Since we're talking about algorithmic complexity, I figured "cheap" and 
"expensive" would be understood as being intended in the same sense. So yes, 
I'm well aware of that.

>> If a sort function is desired that only accepts collections with O(1)
>> indexing, then that can be accomplished at a higher level of abstraction
>> (using function overloading, RTTI, etc.) without getting in the way when
>> such a guarantee is not needed.
>
> exactly. nth() and opIndex() fit the bill. what's there not to love?
>

The "nth()" deviates from standard indexing syntax. I consider 
"collection[i]" to mean "indexing", not "low-complexity indexing".

>> >> For realtime code, I can see the benefit to what you're saying. 
>> >> Although
>> >> in
>> >> many cases only part of a program needs to be realtime, and for the 
>> >> rest
>> >> of
>> >> the program's code I'd hate to have to sacrifice the encapsulation
>> >> benefits.
>> >
>> > realtime has nothin' to do with it.
>>
>> For code that needs to run in realtime, I agree with Denis Koroskin that 
>> it
>> could be helpful to be able to look at a piece of code and have some sort 
>> of
>> guarantee that there is no behind-the-scenes overloading going on that is
>> any more complex than the operators' default behaviors. But for code that
>> doesn't need to finish within a maximum amount of time, that becomes less
>> important and the encapsulation/syntactic-consistency gained from the use 
>> of
>> such things becomes a more worthy pursuit. That's what I was saying about
>> realtime.
>
> i disagree but am in a rush now. guess i can't convince u.
>
>> > encapsulation ain't broken by making complexity part of the reqs. any 
>> > more
>> > than any req ain't breakin' encapsulation. if it looks like a problem 
>> > then
>> > encapsulation was misdesigned and needs change.
>> >
>> > case in point. all containers should provide 'nth' say is it's o(n) or
>> > better. then there's a subclass of container that is indexed_container.
>> > that provides opIndex and says it's o(log n) or better. it also 
>> > provides
>> > 'nth' by just forwarding to opIndex. faster than o(n) ain't a problem.
>> >
>> > but forcing a list to blurt something for opIndex - that's just bad
>> > design.
>>
>> I agree that not all collections should implement an opIndex. Anything
>> without a natural sequence or mapping should lack opIndex (such as a tree 
>> or
>> graph). But forcing the user of a collection that *does* have a natural
>> sequence (like a linked list) to use function-call-syntax instead of
>> standard indexing-syntax just because the collection is implemented in a 
>> way
>> that causes indexing to be less scalable than other collections - that's 
>> bad
>> design.
>
> no. it's great design. because it's not lyin'. you want o(1) indexing you 
> say a[n]. you are ok with o(n) indexing you say a.nth(n). this is how 
> generic code works, with consistent notation. not with lyin'.
>

Number of different ways to index a collection:
One way: Consistent
Two ways: Not consistent

>> The way I see it, "group[n]" means "Get the nth element of group". Not 
>> "Get
>> the element at location group.ptr + (n * sizeof(group_base_type)) or
>> something else that's just as scalable."
>
> no need to get that low. just say o(1) and understand o(1) has nothing to 
> do with the count of assembler ops.
>

Here:

"group.ptr + (n * sizeof(group_base_type))..."

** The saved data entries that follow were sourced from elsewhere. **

Simulation summary

TiRu3 (space group Pm-3m) by PET-OMat-S (machine-learned potential) => bulk modulus 221 GPa
delafossite CuMnO2 (space group R-3m, #166) by SCAN => density of states within about 0.2 eV of the Fermi level 0.401 states/eV per atom, mean Fermi velocity 2.056 10⁵ m/s, spin polarisation near the Fermi level 100 %, largest spin moment on one atom 3.873 μB [experiment: CuMnO2 (triclinic, magnetically ordered, P-1): ordered moment 3.05 μB (powder, for Mn, earlier neutron diffraction)]
K4Na5Fe3F18 (space group P-3m1, #164) by PBE+U => volume 15.5 Å³ per atom
HfZrMoTe6 (space group P3m1, #156) by HSE06 => calculated band gap 0.00 eV
C4H5BrIN3 (space group P-1, #2) by rev-vdW-DF2 (remark: doubtful) => hole mass (harmonic mean over directions) 5.070 m_e
ZrTa5B6 (space group C2/m), -1% biaxial strain in the (001) plane by r2SCAN => longest distance from Ta to its first shell of neighbours 2.342 Å, strain normal to the (001) plane 0.633 %
WTiPt2 (space group Cmmm) by optB86b-vdW+SOC => density of states within about 0.2 eV of the Fermi level 0.635 states/eV per atom
ScTiCu2Si2 (space group P2_1/m, #11) by r2SCAN => density of states within about 0.4 eV of the Fermi level 0.485 states/eV per atom
TaMoAuAl5 (space group Pmm2) by HSE06 => density of states within about 0.2 eV of the Fermi level 0.231 states/eV per atom
Ta2Nb4As3Bi3 (space group Cm) by SOGGA => density of states within about 0.4 eV of the Fermi level 0.431 states/eV per atom
Hf4MoGe3 (space group I4/mcm, #140) by PET-MAD-S 1.6 (machine-learned potential) => shear modulus (Hill average) 65.94 GPa, Young's modulus (Hill average) 171.3 GPa, elastic constant C11 267.8 GPa, elastic constant C12 99.93 GPa, elastic constant C13 70.17 GPa, elastic constant C33 265.3 GPa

One multiplication, one addition, one memory read, no loops, no recursion: 
O(1)

"...or something else that's just as scalable"

Something that's just as scalable as O(1) must be O(1). So yes, that's what 
I said.

>> In plain C, those are one and the
>> same. But when you start talking about generic collections, encapsulation
>> and interface versus implementation, they are very different: the former 
>> is
>> interface, the latter is implementation.
>
> so now would u say stl has a poor design? because it's all about stuff 
> that you consider badly designed.

I abandoned C++ back when STL was still fairly new, so I can't honestly say. 
I seem to remember C++ having some trouble with certain newer language 
concepts, it might be that STL is the best than can be reasonably done given 
the drawbacks of C++. Or there might be room for improvement.